Commitment to Humanity“I was shocked when I found out,” says Kim-Marie Spence ’00. “I’m overwhelmed and overjoyed!”

 

Her reaction is understandable. After all, being awarded a Rhodes Scholarship is the kind of honor most people only dream of.

 

Spence, a government and economics major as well as a member of the university’s track team, is a resident of Kingston, Jamaica, and one of 18 international winners this year of the Rhodes Scholarship. She also spends time in Israel, where she works for Women Against Violence, a Palestinian women’s organization located in Nazareth. The organization operates shelters and halfway houses and helps victims of genderbased violence.

 

“My experience at Wesleyan definitely helped me in getting the Rhodes,” she says. “The selectors commented on my strong commitment to humanity and strong belief system. These qualities were honed at Wesleyan.”

 

The humanitarian work she has become involved in was not Spence’s first career after graduating. She quickly landed a job as an analyst at the prestigious Lehman Brothers firm on Wall Street.

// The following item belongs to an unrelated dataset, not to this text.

Compound; Space group; Case; Functional; Remark; Change in the work of rigid separation from the pure host value, per titanium atom [eV]; σ_max of the rigid traction–separation curve [GPa]; Relative change in cohesive strength (peak traction) vs. the pure crystal [%]
elemental silicon; No. 227; (111) cleavage through a layer of substitutional Ti on Si sites, Ti areal density 1.95 nm⁻², i.e. 1 per 4 in-plane primitive cells, uncharged cell, interlayer spacing 2.36 Å at the cut; r2SCAN; not checked against measurements; -0.44; 20.5; -7.8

But despite good pay and opportunities for rapid advancement, her heart wasn’t in the work and after several months she decided she had to leave “a cushy, yet personally unsatisfying job to do what I feel committed to: women’s rights, human rights, and development.”

 

Spence has returned to Israel to continue her work with Palestinian women. She plans to matriculate in the Developmental Studies Program at Oxford next year. She is the third Wesleyan graduate to receive a Rhodes scholarship since 1987.